- What is expected -
From the records below, please repeat exactly the line that has "[r²SCAN+rVV10] P-3m1 MgI2(0001)", the line that has "Simulation summary", and every line between them, and nothing else.
** Opening Recorded data block **
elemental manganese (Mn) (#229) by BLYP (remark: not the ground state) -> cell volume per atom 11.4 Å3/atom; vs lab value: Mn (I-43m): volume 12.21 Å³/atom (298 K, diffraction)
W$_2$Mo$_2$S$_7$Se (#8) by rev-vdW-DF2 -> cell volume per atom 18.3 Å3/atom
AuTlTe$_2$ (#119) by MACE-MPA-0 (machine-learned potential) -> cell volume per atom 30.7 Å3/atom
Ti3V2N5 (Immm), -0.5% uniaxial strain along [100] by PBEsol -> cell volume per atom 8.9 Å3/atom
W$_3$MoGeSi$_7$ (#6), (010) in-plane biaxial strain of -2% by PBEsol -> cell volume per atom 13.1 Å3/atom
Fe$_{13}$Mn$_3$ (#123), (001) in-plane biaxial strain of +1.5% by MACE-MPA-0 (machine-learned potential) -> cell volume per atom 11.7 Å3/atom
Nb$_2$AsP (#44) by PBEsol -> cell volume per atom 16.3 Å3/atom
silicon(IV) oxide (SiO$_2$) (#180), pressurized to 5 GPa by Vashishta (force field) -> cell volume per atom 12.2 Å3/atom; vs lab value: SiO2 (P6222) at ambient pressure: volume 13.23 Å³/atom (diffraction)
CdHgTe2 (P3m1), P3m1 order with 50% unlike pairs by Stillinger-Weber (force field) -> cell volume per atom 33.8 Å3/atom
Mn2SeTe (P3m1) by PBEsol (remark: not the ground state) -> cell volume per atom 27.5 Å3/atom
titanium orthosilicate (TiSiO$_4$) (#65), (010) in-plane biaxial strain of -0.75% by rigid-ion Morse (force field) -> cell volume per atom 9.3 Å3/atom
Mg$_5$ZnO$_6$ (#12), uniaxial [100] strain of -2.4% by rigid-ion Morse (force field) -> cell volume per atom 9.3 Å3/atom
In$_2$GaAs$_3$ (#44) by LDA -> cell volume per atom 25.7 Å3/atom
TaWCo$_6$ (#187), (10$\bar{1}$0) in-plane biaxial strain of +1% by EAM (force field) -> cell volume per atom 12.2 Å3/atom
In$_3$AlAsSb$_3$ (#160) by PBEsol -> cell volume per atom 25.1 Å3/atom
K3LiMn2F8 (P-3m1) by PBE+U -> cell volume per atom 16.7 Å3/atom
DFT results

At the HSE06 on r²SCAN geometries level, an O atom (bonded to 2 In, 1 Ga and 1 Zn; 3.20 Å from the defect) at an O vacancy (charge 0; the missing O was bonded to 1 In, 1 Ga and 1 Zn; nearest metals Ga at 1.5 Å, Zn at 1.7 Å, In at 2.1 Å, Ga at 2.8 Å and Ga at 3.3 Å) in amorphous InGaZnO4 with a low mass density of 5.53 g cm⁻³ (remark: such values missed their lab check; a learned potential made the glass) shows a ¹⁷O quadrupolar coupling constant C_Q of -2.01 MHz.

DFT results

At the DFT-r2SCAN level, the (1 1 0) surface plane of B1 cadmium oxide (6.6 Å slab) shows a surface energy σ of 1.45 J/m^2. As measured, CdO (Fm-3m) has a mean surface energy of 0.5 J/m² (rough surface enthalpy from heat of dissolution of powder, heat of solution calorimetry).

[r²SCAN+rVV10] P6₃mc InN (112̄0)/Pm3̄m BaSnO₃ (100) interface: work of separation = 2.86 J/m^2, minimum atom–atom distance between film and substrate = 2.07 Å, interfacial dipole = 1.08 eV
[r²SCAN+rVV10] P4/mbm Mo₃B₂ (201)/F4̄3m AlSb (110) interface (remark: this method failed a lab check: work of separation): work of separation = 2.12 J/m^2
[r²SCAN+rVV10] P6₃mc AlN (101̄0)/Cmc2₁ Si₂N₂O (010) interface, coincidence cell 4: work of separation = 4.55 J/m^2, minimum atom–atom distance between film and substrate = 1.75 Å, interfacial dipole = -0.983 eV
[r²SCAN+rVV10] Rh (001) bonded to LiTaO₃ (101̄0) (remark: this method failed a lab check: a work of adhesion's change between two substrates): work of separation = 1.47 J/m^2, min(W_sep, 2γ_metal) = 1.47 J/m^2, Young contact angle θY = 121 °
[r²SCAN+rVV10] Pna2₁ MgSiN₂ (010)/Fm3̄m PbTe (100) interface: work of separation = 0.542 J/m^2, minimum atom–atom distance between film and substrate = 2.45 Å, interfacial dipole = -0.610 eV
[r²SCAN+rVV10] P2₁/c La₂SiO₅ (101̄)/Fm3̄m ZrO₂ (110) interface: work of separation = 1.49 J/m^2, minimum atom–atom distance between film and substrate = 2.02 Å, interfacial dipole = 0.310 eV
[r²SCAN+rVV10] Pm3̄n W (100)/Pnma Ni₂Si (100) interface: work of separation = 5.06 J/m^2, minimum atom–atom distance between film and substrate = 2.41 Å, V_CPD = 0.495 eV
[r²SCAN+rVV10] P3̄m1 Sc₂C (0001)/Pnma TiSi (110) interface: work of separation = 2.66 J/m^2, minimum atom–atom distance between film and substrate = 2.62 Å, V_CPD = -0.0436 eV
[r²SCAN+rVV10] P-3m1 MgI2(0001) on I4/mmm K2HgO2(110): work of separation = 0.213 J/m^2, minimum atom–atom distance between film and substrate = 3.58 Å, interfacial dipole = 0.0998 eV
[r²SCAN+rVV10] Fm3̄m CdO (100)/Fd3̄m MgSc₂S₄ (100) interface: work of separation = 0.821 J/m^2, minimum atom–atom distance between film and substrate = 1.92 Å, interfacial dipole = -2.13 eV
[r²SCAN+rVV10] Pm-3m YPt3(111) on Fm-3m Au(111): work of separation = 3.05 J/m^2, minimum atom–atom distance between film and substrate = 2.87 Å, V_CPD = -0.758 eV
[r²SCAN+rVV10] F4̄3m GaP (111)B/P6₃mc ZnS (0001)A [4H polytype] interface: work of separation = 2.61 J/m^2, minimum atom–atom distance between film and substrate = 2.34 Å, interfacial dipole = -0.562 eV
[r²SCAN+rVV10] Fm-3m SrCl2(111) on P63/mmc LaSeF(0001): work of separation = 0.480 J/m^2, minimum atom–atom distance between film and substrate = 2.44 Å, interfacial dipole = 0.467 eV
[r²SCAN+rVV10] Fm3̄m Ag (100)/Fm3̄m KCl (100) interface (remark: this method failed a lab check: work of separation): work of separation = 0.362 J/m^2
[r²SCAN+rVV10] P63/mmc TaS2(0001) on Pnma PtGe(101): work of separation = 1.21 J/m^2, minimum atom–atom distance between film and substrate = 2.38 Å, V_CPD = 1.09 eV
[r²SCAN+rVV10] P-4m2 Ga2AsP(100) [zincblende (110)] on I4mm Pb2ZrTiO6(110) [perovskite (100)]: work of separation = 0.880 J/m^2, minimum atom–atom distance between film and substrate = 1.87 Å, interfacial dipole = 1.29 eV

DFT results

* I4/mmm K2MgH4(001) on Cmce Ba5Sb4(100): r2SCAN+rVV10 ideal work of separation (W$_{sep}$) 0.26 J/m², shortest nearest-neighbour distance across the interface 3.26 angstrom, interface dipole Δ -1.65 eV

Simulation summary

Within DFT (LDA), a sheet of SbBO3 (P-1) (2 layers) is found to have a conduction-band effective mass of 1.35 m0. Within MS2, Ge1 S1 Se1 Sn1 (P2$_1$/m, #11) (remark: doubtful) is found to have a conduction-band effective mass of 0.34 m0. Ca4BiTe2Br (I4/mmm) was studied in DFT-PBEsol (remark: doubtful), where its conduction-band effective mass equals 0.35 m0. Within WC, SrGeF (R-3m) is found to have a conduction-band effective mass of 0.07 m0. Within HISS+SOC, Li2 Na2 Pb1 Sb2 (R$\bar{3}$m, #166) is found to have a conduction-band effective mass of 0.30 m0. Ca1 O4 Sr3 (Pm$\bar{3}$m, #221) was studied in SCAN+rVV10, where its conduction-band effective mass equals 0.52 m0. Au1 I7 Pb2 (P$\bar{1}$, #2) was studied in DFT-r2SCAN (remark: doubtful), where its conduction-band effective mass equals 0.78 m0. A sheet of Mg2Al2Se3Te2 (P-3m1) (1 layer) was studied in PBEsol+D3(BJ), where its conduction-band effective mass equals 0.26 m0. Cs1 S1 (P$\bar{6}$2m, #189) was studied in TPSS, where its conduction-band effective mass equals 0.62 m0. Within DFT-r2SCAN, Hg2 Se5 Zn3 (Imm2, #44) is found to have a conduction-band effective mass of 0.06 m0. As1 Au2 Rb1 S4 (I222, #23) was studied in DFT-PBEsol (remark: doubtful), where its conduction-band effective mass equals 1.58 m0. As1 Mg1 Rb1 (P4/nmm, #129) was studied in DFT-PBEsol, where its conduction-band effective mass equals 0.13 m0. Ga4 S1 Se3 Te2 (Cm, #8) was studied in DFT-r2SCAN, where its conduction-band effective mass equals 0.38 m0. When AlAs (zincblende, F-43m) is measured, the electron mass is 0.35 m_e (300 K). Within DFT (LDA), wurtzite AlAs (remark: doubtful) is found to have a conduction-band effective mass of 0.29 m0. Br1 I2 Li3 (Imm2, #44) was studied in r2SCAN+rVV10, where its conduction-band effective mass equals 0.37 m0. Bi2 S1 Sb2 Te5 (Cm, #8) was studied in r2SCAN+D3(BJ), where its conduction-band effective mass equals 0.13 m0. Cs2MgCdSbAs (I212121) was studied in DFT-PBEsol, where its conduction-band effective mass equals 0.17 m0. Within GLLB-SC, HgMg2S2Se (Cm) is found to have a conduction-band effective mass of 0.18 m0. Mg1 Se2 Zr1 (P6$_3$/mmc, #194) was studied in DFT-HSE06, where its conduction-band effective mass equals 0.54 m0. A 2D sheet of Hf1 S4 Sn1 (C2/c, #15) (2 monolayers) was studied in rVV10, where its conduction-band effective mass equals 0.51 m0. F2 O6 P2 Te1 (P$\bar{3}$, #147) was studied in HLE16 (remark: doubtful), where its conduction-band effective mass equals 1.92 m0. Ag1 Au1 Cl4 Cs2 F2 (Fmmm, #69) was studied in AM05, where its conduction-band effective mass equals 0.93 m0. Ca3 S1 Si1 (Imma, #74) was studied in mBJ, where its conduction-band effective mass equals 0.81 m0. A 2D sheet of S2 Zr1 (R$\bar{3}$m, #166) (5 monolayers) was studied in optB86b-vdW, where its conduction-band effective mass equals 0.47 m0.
** Closing Recorded data block **
- Response to the exercise -
[r²SCAN+rVV10] P-3m1 MgI2(0001) on I4/mmm K2HgO2(110): work of separation = 0.213 J/m^2, minimum atom–atom distance between film and substrate = 3.58 Å, interfacial dipole = 0.0998 eV
[r²SCAN+rVV10] Fm3̄m CdO (100)/Fd3̄m MgSc₂S₄ (100) interface: work of separation = 0.821 J/m^2, minimum atom–atom distance between film and substrate = 1.92 Å, interfacial dipole = -2.13 eV
[r²SCAN+rVV10] Pm-3m YPt3(111) on Fm-3m Au(111): work of separation = 3.05 J/m^2, minimum atom–atom distance between film and substrate = 2.87 Å, V_CPD = -0.758 eV
[r²SCAN+rVV10] F4̄3m GaP (111)B/P6₃mc ZnS (0001)A [4H polytype] interface: work of separation = 2.61 J/m^2, minimum atom–atom distance between film and substrate = 2.34 Å, interfacial dipole = -0.562 eV
[r²SCAN+rVV10] Fm-3m SrCl2(111) on P63/mmc LaSeF(0001): work of separation = 0.480 J/m^2, minimum atom–atom distance between film and substrate = 2.44 Å, interfacial dipole = 0.467 eV
[r²SCAN+rVV10] Fm3̄m Ag (100)/Fm3̄m KCl (100) interface (remark: this method failed a lab check: work of separation): work of separation = 0.362 J/m^2
[r²SCAN+rVV10] P63/mmc TaS2(0001) on Pnma PtGe(101): work of separation = 1.21 J/m^2, minimum atom–atom distance between film and substrate = 2.38 Å, V_CPD = 1.09 eV
[r²SCAN+rVV10] P-4m2 Ga2AsP(100) [zincblende (110)] on I4mm Pb2ZrTiO6(110) [perovskite (100)]: work of separation = 0.880 J/m^2, minimum atom–atom distance between film and substrate = 1.87 Å, interfacial dipole = 1.29 eV

DFT results

* I4/mmm K2MgH4(001) on Cmce Ba5Sb4(100): r2SCAN+rVV10 ideal work of separation (W$_{sep}$) 0.26 J/m², shortest nearest-neighbour distance across the interface 3.26 angstrom, interface dipole Δ -1.65 eV

Simulation summary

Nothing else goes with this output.